Customer Churn Prediction Model

A machine learning project for predicting customer churn in banking using multiple classification algorithms with exploratory data analysis and model comparison.

Project Overview

This project implements and compares five classification algorithms to predict whether a bank customer will churn. The analysis includes exploratory data analysis, data preprocessing, model training, and evaluation metrics.

Dataset: 10,000 bank customers with 14 features Target: Customer churn (Exited: 1 = churned, 0 = retained)

Dataset Features

CreditScore: Customer's credit score
Geography: Country (France, Germany, Spain)
Gender: Customer gender
Age: Customer's age
Tenure: Years as customer
Balance: Account balance
NumOfProducts: Number of products owned
HasCrCard: Has credit card (1=Yes, 0=No)
IsActiveMember: Is active member (1=Yes, 0=No)
EstimatedSalary: Annual estimated salary
Exited: Target variable (1=Churned, 0=Retained)

Data Processing

Removed non-predictive columns (RowNumber, CustomerId, Surname)
Encoded categorical variables (Geography, Gender) using LabelEncoder
Normalized numerical features using MinMaxScaler to [0, 1]
Split data: 80% training (8,000), 20% testing (2,000)

Models and Performance

Model	Accuracy	Precision	Recall	F1-Score
K-Nearest Neighbors	82.40%	59.53%	32.57%	0.421
Decision Tree	77.95%	44.67%	51.15%	0.477
Random Forest	86.65%	76.25%	46.56%	0.578
Support Vector Machine	85.30%	82.78%	31.81%	0.460
Naive Bayes	82.85%	68.12%	23.92%	0.354

Best performing model: Random Forest with 86.65% accuracy and 0.578 F1-Score.

## Task objective:
According to the page on the bank customer churn project, which three columns were removed as non-predictive?

## The data:
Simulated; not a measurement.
{"formula": "MnPd2Au9", "space_group": "P4/mmm", "property": "magnetocrystalline anisotropy and orbital moments", "method": {"name": "r²SCAN with spin–orbit coupling, by second variation with a local stand-in for r²SCAN's exchange–correlation kernel in the spins' response", "program": "dft", "known_error": "On 20 ferromagnetic metals in our tests, given their measured structures and orders, it had the measured easy direction for 15 and the anisotropy constant within a factor of two for 10, but another order can reverse its sign."}, "notes": ["Orbital moments are means over a site's atoms, within atomic spheres, in second variation, and positive where parallel to the atom's spin.", "With so heavy an element, second variation can be a third off a self-consistent result.", "The finest k-mesh has 6,561 points, with 117 empty bands and a smearing of 0.1 eV.", "The anisotropy is for 0 K, and includes the dipolar energy. We haven't tested the orbital moments against measurements.", "An element's sites are numbered as they come in the structure.", "The remaining notes are on the crystal's structure and ground state.", "r²SCAN can give a metal moments that are too large, or that the real one lacks, and can choose the wrong order."], "structure": {"cell": {"a": 4.09, "c": 12.11}, "sites": [["Mn", "1a", 0, 0, 0], ["Pd", "2g", 0, 0, 0.3337], ["Au", "1c", 0.5, 0.5, 0], ["Au", "2e", 0, 0.5, 0.5], ["Au", "2h", 0.5, 0.5, 0.3337], ["Au", "4i", 0, 0.5, 0.1659]], "relaxed_in": "r²SCAN", "starting_structure": "a calculated one from the Alexandria database"}, "values": {"anisotropy_constant_MJ_per_m3": -0.44, "anisotropy_energy_meV_per_magnetic_atom": -0.56, "easy_plane_at_right_angles_to": "c", "direction_is_clear_of_the_k_point_error": true, "field_that_turns_it_out_of_the_plane_T": 4.3, "spin_magnetisation_T": 0.26, "orbital_moments_μB": {"spins along c": {"Mn": -0.01, "Pd": 0.008, "Au1": 0.019, "Au3": 0.005, "Au4": 0.013}, "spins along a": {"Mn": -0.005, "Pd": 0.011, "Au1": 0.019, "Au3": 0.008, "Au4": 0.015}}}, "ground_state": {"method": "r²SCAN", "program": "dft", "energy_above_hull_meV_per_atom": 24, "magnetic_order": "ferromagnetic"}, "notes_on_the_results": {"notes": ["Spin–orbit coupling is added to the collinear state by second variation. In r²SCAN the spin moments within atomic spheres are Mn 4.36, Pd −0.06, Au1 0.05, Au4 0.04 μB.", "The spins lie in the plane at right angles to c. Along c they cost 0.56 meV per magnetic atom more, so K = −0.44 MJ/m³, to within about 0.05 from the k-points and their smearing.", "In meV per magnetic atom, the energy along a less that along c is made of −0.47 from spin–orbit coupling in second variation and −0.09 from the dipolar fields of every atom's moment (without a sample's shape). Half the change in each element's spin–orbit energy is Mn −0.16, Pd −0.02, Au −0.30. That splits what two elements cause together equally between them, and would add up to the first part if second order were exact.", "As a magnet it has no easy axis, and so no magnetic hardness."]}, "run_times": {"this_property": ["r²SCAN single point with force-theorem magnetic anisotropy, 3 runs (12 atoms, 243 k-points, spin-polarised): from 33 s to 3.6 min (6,561-point k-mesh for the non-self-consistent bands) on 16 vCPUs (AMD EPYC), summing to 5.7 min.", "pymatgen, Ewald sums of magnetic dipoles: 1 s on 4 vCPUs (Intel Xeon).", "Together these used 91 vCPU-minutes."]}}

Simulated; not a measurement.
{"formula": "Ti4VRh3", "space_group": "P4/mmm", "property": "altermagnetism and spin splitting", "method": {"name": "r²SCAN", "program": "dft", "known_error": "Its classing of a given order agreed with a second analysis for all 137 antiferromagnets in our tests, so it is as sure as the calculated order and structure."}, "notes": ["In the calculated order, spins are opposed in half of the V–V pairs at 3.11 Å and in half at 4.40 Å. The real crystal's pattern can be another.", "The remaining notes are on the crystal's structure and ground state.", "r²SCAN can give a metal moments that are too large, or that the real one lacks, and can choose the wrong order."], "caution": "The crystal's structure or ground state is in some doubt; see the notes after the results.", "structure": {"cell": {"a": 3.112, "c": 12.257}, "sites": [["Ti", "2g", 0, 0, 0.1247], ["Ti", "2g", 0, 0, 0.3754], ["V", "1c", 0.5, 0.5, 0], ["Rh", "1d", 0.5, 0.5, 0.5], ["Rh", "2h", 0.5, 0.5, 0.2558]], "relaxed_in": "r²SCAN", "starting_structure": "a calculated one from the Alexandria database"}, "values": {"is_altermagnet": false, "largest_spin_moment_within_a_sphere_μB": 1.31}, "ground_state": {"method": "r²SCAN", "program": "dft", "energy_above_hull_meV_per_atom": 38, "magnetic_order": "antiferromagnetic"}, "notes_on_the_results": {"notes": ["It isn't an altermagnet, since a translation takes one spin's atoms to the other's, which makes the two spins' bands the same at every k-point. None of the orders that were searched is one.", "The remaining notes are on the crystal's structure and ground state.", "The crystal lies 38 meV per atom above another structure of this formula, one built by analogy with a form of Ti₄VGa₃, in space group I4/mmm.", "In its magnetic order, a distortion shifts atoms by up to 0.03 Å, which is averaged out in the structure that is given."]}}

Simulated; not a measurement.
{"formula": "LiH", "space_group": "Fm-3m", "property": "spin–orbit splittings at the band edges", "method": {"name": "r²SCAN with spin–orbit coupling", "program": "dft", "known_error": "In our tests on 11 semiconductors with no atom heavier than tellurium, r²SCAN's split-off energies were typically 5% under the measured ones (in Carrier and Wei, arXiv:cond-mat/0403409), while its gaps are usually too narrow, and its spin splittings have had only one test against measurement (Sakano et al., arXiv:1205.3005)."}, "notes": ["The bands, and so the gap, were made self-consistent with spin–orbit coupling, with no atom moved.", "The crystal has an inversion, which with time reversal keeps every level twofold, so no band's spins are split.", "The remaining notes are on the crystal's structure and ground state.", "The gap in r²SCAN is typically 20 to 30% too narrow, by our tests."], "caution": "The crystal's structure or ground state is in some doubt; see the notes after the results.", "structure": {"cell": {"a": 4.005}, "sites": [["Li", "4a", 0, 0, 0], ["H", "4b", 0.5, 0.5, 0.5]], "relaxed_in": "r²SCAN", "starting_structure": "a measured one, of the deuterated compound, from the Crystallography Open Database"}, "values": {"r²SCAN_gap_without_the_coupling_eV": 3.63, "r²SCAN_gap_with_the_coupling_eV": 3.63, "valence_top_at": "X", "conduction_bottom_at": "X", "valence_spin_splitting_meV": 0, "valence_spin_splitting_coefficient_α_eV_Å": 0, "conduction_spin_splitting_meV": 0, "conduction_spin_splitting_coefficient_α_eV_Å": 0}, "ground_state": {"method": "r²SCAN", "program": "dft", "energy_above_hull_meV_per_atom": 0, "magnetic_order": "none"}, "notes_on_the_results": {"notes": ["Without the coupling, neither edge is a threefold level that lies clear of the other bands, so no split-off energy is given.", "The remaining notes are on the crystal's structure and ground state.", "Its volume ends 5% smaller than in the measured structure from which it began, which is beyond the usual error."]}, "run_times": {"this_property": ["r²SCAN+SOC single point with band energies (2 atoms, 8×8×8 k-mesh, with a search for the band edges over many further k-points): 3 s on 4 vCPUs (AMD EPYC)."]}}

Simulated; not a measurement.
{"formula": "Mg5Sb4", "space_group": "Cmce", "property": "orbital make-up of the electronic states", "method": {"name": "r²SCAN, with Löwdin's projections of the states", "program": "our DFT code", "known_error": "In our tests on 61 crystals, our DFT code and VASP agreed within 0.05 eV on a centre and 1 point on a share nine times in ten, but another choice of orbitals often changes a share by 10 to 60% of itself, and typically moves a centre by 0.1 eV, or by 0.3 for an early metal's d and 0.7 for a metal's p."}, "notes": ["Our DFT code projects the states on free atoms' orbitals, made orthogonal by Löwdin's method, and our own script averages over energy, so counts and shares are approximate.", "A shell's centre is the mean energy of the middle 80% of its filled states, over all its element's atoms, and its marks are the means around their 10% and 90% points. Its count includes its share of the bonds, so a formally empty shell has one too.", "Energies are from the Fermi level, and states are counted down to −17 eV. A shell may have gaps between its marks, so its centre is a mean and needn't be a level. Weight in a distant band can pull a mark far out, and the centre too.", "Densities of states are of both spins, and are converged to about 5%, except beside narrow peaks and in dips. Those at the Fermi level are averaged over about 0.1 eV, so beside a steep edge they take in its tail.", "The rest of the states lies in shells that aren't named, such as most elements' outer s, or in no orbital, as between the atoms. Most metals' empty p shells aren't projected on, so their neighbours' counts and shares take in part of that weight.", "These states are calculated without spin–orbit coupling, which would split Sb 5p."], "caution": "The crystal's structure or ground state is in some doubt; see the notes after the results.", "structure": {"cell": {"a": 15.671, "b": 7.242, "c": 7.881}, "sites": [["Mg", "4a", 0, 0, 0], ["Mg", "16g", 0.1486, 0.155, 0.3317], ["Sb", "8d", 0.201, 0, 0], ["Sb", "8f", 0, 0.1308, 0.6414]], "relaxed_in": "r²SCAN", "starting_structure": "a guess, made by putting other elements into another crystal's structure, and relaxing or resizing it with learned potentials"}, "values": {"filled_shells": {"Sb 5s": {"electrons_per_atom": 1.8, "centre_eV": -9.5, "lower_mark_eV": -11.1, "upper_mark_eV": -5.8}, "Sb 5p": {"electrons_per_atom": 4.6, "centre_eV": -2.8, "lower_mark_eV": -5.1, "upper_mark_eV": -0.7}}, "states_at_the_fermi_level_per_eV_per_atom": 0.21, "mean_states_per_eV_per_atom_in_ranges_from_the_fermi_level": {"−1.5 to 0 eV": 0.39, "−0.3 to 0 eV": 0.18, "0 to 0.3 eV": 0.32, "0 to 1.5 eV": 0.29}, "shares_at_the_fermi_level_percent": {"Sb 5p": 66, "Sb 5s": 4, "the rest": 30}, "states_at_the_fermi_level_per_eV_per_atom_of_its_element": {"Sb 5s": 0.019, "Sb 5p": 0.31}}, "ground_state": {"method": "r²SCAN", "program": "our DFT code", "energy_above_hull_meV_per_atom": 158, "magnetic_order": "none"}, "notes_on_the_results": {"notes": ["Within 1.5 eV of the Fermi level the density of states, per eV and atom and averaged over about 0.1 eV, is highest (0.51) at the lower end of that range. Within 1.5 eV of the Fermi level it is lowest (0.16) at −0.10 eV.", "The remaining notes are on the crystal's structure and ground state.", "Another structure of this formula, one built by analogy with a form of Ba₅Sb₄, in space group Pnma, lies 99 meV per atom below the crystal."]}, "run_times": {"this_property": ["Our DFT code, r²SCAN single point with density of states (18 atoms, 180 k-points, 900-point k-mesh for the density of states): 58 s on 16 vCPUs (AMD EPYC)."]}}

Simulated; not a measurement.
{"formula": "LaW2Ge2C", "space_group": "P4/mmm", "property": "electric field gradients and quadrupole couplings", "method": {"name": "r²SCAN", "program": "dft", "known_error": "In our tests on 74 crystals, 83 quadrupole couplings of various elements lay typically 10% from the measured ones, and within 25% four times in five, though small ones can be far off."}, "notes": ["The gradients are for atoms at rest. Vzz is the tensor's principal value of largest size. A coupling is the size of eQVzz/h, for the isotope's tabulated quadrupole moment Q (Stone, IAEA, INDC(NDS)-0833, 2021).", "Spin–orbit coupling is left out, which can move the gradients at and beside W. In our tests it moved some heavy elements' by next to nothing, and Bi's in Bi₂Se₃ by over half.", "We haven't compared a gradient at W with measurement, so the known error doesn't cover it."], "caution": "Some of these results are doubtful; see the notes after them.", "structure": {"cell": {"a": 4.249, "c": 5.646}, "sites": [["La", "1a", 0, 0, 0], ["W", "2e", 0, 0.5, 0.5], ["Ge", "2h", 0.5, 0.5, 0.2216], ["C", "1b", 0, 0, 0.5]], "relaxed_in": "r²SCAN", "starting_structure": "a calculated one from the Alexandria database"}, "values": {"sites": {"La": {"Vzz_1e21_V_per_m2": -11.8, "asymmetry": 0.0, "Vzz_axis": "along c (towards a neighbouring C)", "isotope": "139La", "quadrupole_coupling_size_MHz": 59.0, "highest_NQR_line_MHz": 12.6}, "W": {"Vzz_1e21_V_per_m2": 40.3, "asymmetry": 0.8}, "Ge": {"Vzz_1e21_V_per_m2": 5.84, "asymmetry": 0.0, "isotope": "73Ge", "quadrupole_coupling_size_MHz": 27.7, "highest_NQR_line_MHz": 4.61}, "C": {"Vzz_1e21_V_per_m2": 2.67, "asymmetry": 0.0}}}, "ground_state": {"method": "r²SCAN", "program": "dft", "energy_above_hull_meV_per_atom": 105, "magnetic_order": "none"}, "notes_on_the_results": {"notes": ["At W, Ge and C, a coarser mesh of k-points may change the gradient by up to a quarter, or by 0.04 × 10²¹ V/m² where it is small.", "Where the asymmetry is near 1, Vzz's sign and axis say little."]}, "run_times": {"this_property": ["r²SCAN single point with electric field gradients (6 atoms, 3,872 k-points): 17 s on 16 vCPUs (Intel Xeon).", "r²SCAN single point with electric field gradients (6 atoms, 1,792 k-points): 14 s on 4 vCPUs (AMD EPYC).", "Together these used 5.5 vCPU-minutes."]}}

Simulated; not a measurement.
{"formula": "RbSbP2S6", "space_group": "P2_1", "property": "spin–orbit splittings at the band edges", "method": {"name": "r²SCAN with spin–orbit coupling", "program": "dft", "known_error": "In our tests on 11 semiconductors with no atom heavier than tellurium, r²SCAN's split-off energies were typically 5% under the measured ones (in Carrier and Wei, arXiv:cond-mat/0403409), while its gaps are usually too narrow, and its spin splittings have had only one test against measurement (Sakano et al., arXiv:1205.3005)."}, "notes": ["The bands, and so the gap, were made self-consistent with spin–orbit coupling, with no atom moved.", "Coordinates of k are in the reciprocal axes of the conventional cell.", "The remaining notes are on the crystal's structure and ground state.", "The gap in r²SCAN+rVV10 is typically 20 to 30% too narrow, by our tests."], "values": {"r²SCAN_gap_without_the_coupling_eV": 2.53, "r²SCAN_gap_with_the_coupling_eV": 2.49, "valence_top_at": "zone-boundary point k = (0.5, 0, 0)", "conduction_bottom_at": "near k = (0.42, 0, 0.08)", "valence_spin_splitting_meV": 0, "valence_spin_splitting_coefficient_α_eV_Å": 0.07, "conduction_spin_splitting_meV": 33, "conduction_spin_splitting_coefficient_α_eV_Å": 0.21}, "structure": {"cell": {"a": 6.716, "b": 7.662, "c": 9.858, "beta": 92.02}, "sites": [["Rb", "2a", 0.205, 0, 0.004], ["Sb", "2a", 0.3102, 0.2796, 0.485], ["P", "2a", 0.1946, 0.7012, 0.3305], ["P", "2a", 0.288, 0.4775, 0.201], ["S", "2a", 0.0666, 0.2886, 0.7445], ["S", "2a", 0.0811, 0.2947, 0.2421], ["S", "2a", 0.1746, 0.587, 0.5207], ["S", "2a", 0.3094, 0.5536, 0.0118], ["S", "2a", 0.4127, 0.8881, 0.3274], ["S", "2a", 0.4545, 0.9001, 0.6947]], "relaxed_in": "r²SCAN+rVV10", "starting_structure": "a guess, made by putting other elements into another crystal's structure, and relaxing or resizing it with learned potentials"}, "ground_state": {"method": "r²SCAN+rVV10", "program": "dft", "energy_above_hull_meV_per_atom": 0, "magnetic_order": "none"}, "notes_on_the_results": {"notes": ["Without the coupling, neither edge is a threefold level that lies clear of the other bands, so no split-off energy is given.", "Spins at the valence edge: the band's two branches lie within 1 meV of each other. Near the zone-boundary point k = (0.5, 0, 0) they part by 2αk, with a linear coefficient α of 0.07 eV Å roughly along [1 0 0] and next to nothing across it. The spins keep mostly to one axis, roughly along [2 0 −3]. Their component along it makes up 94% of their squared length, with each direction of k weighted by its splitting squared. Rashba's pattern makes up 36% of the spins' squared length, with the same weights.", "Spins at the conduction edge: the band's two branches lie 33 meV apart. The edge lies 0.093 Å⁻¹ from the zone-boundary point k = (0.5, 0, 0), where time reversal makes them meet, and 7.5 meV lower than the band there. Near that point they part by 2αk, with a linear coefficient α of 0.21 eV Å along [1 0 0], 0.10 along [0 1 0], and next to nothing at right angles to both. The spins turn the opposite way to k as k goes round the point, in Dresselhaus's pattern. Their component along any one axis makes up at most 81% of their squared length, with each direction of k weighted by its splitting squared. Rashba's pattern makes up 2% of the spins' squared length, with the same weights."]}, "run_times": {"this_property": ["r²SCAN single point (20 atoms, 24 k-points): 18 s on 4 vCPUs (Intel Xeon).", "r²SCAN single point (20 atoms, 80 k-points): 17 s on 16 vCPUs (Intel Xeon).", "r²SCAN single point with band energies, 3 runs (20 atoms, 24 k-points): from 17 s (bands at 17 k-points) to 39 s (bands at 70 k-points) on 16 vCPUs (Intel Xeon), summing to 75 s.", "r²SCAN+SOC single point with band energies (20 atoms, 24 k-points, with a search for the band edges over many further k-points): 4.4 min on 16 vCPUs (Intel Xeon).", "Together these used 96 vCPU-minutes."]}}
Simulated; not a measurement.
{"formula": "CdH2Cl2", "space_group": "C2/m", "property": "effective masses", "method": {"name": "r²SCAN+rVV10 without spin–orbit coupling or phonons, as the bare bands' conductivity masses, averaged over each edge's carriers at 300 K", "program": "The DFT code and BoltzTraP2 26.3.1", "known_error": "We have no test on bands as narrow as its holes', whose masses depend strongly on the functional, and whose real carriers often hop as small polarons, while in our tests the electrons' masses of 12 semiconductors were 8% off HSE06's."}, "notes": ["The layers lie in the ab plane.", "A carrier's mass is the harmonic mean over directions.", "The distance to the next band is the least at one k-point, among the states within 0.1 eV of the edge.", "Values are capped at 50 mₑ. A heavier mass is only rough, and the interpolation's noise can make it far too light.", "Coordinates of k are in the reciprocal axes of the conventional cell.", "The remaining notes are on the crystal's structure and ground state.", "The gap in r²SCAN+rVV10 is typically 20 to 30% too narrow, by our tests."], "caution": "Some of these results are doubtful; see the notes after them.", "structure": {"cell": {"a": 6.625, "b": 3.827, "c": 8.081, "beta": 90.6}, "sites": [["Cd", "2a", 0, 0, 0], ["H", "4i", 0.0556, 0, 0.5068], ["Cl", "4i", 0.331, 0, 0.8217]], "relaxed_in": "r²SCAN+rVV10", "starting_structure": "a calculated one from the Alexandria database"}, "values": {"electron_mass_mₑ": 0.62, "electron_masses_by_direction_mₑ": {"along a": 0.47, "along b": 0.48, "along c": 1.6}, "electron_mass_within_layers_mₑ": 0.48, "electron_density_of_states_mass_mₑ": 0.67, "effective_density_of_conduction_states_at_300_K_per_cm3": 1.4e+19, "conduction_bottom_at": "zone-boundary point k = (0, 0, 0.5)", "distance_to_the_next_conduction_band_eV": 2.14, "hole_mass_mₑ": 3.8, "hole_masses_by_direction_mₑ": {"along a": 2.6, "along b": 2.6, "along c": "over 50"}, "hole_mass_within_layers_mₑ": 2.6, "hole_density_of_states_mass_mₑ": 13, "effective_density_of_valence_states_at_300_K_per_cm3": 1.2e+21, "valence_top_at": "Γ", "distance_to_the_next_valence_band_eV": 0.0}, "ground_state": {"method": "r²SCAN+rVV10", "program": "dft", "energy_above_hull_meV_per_atom": 11, "magnetic_order": "none"}, "notes_on_the_results": {"notes": ["The valence band comes within 0.02 eV of its top at the zone-boundary point k = (0, 0, 0.5) too.", "Holes, whose edge lies at Γ: 2.56 mₑ along a, 2.59 along b and over 250 along c, with a harmonic mean of 3.84. Within the layers the mass runs from 2.56 mₑ along a to 2.59 along b, with a harmonic mean of 2.57. Their band comes within 0.02 eV of that edge at the zone-boundary point k = (0, 0, 0.5), where the gap counts as direct. Their density-of-states mass, with all bands and valleys, is 13.4 mₑ. Two bands meet at the edge, to within 5 meV.", "A check of the slopes at some points suggests that the interpolation makes the holes about 8% too heavy."]}, "run_times": {"this_property": ["r²SCAN+rVV10 single point with band energies, 3 runs (5 atoms, 108 k-points): from 5 s (bands at 257 k-points) to 9 s (bands at 146 k-points) on 4 vCPUs (AMD EPYC), summing to 21 s.", "r²SCAN+rVV10 single point with band energies, 3 runs (5 atoms, 108 k-points): from 3 s to 7 s (both of those: bands at 320 k-points) on 16 vCPUs (AMD EPYC), summing to 15 s.", "BoltzTraP2, band interpolation and Boltzmann transport (5 atoms, 4 bands, 659 irreducible k-points): 9 s on 4 vCPUs (AMD EPYC).", "Together these used 6.0 vCPU-minutes."]}}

## Written response:
RowNumber, CustomerId and Surname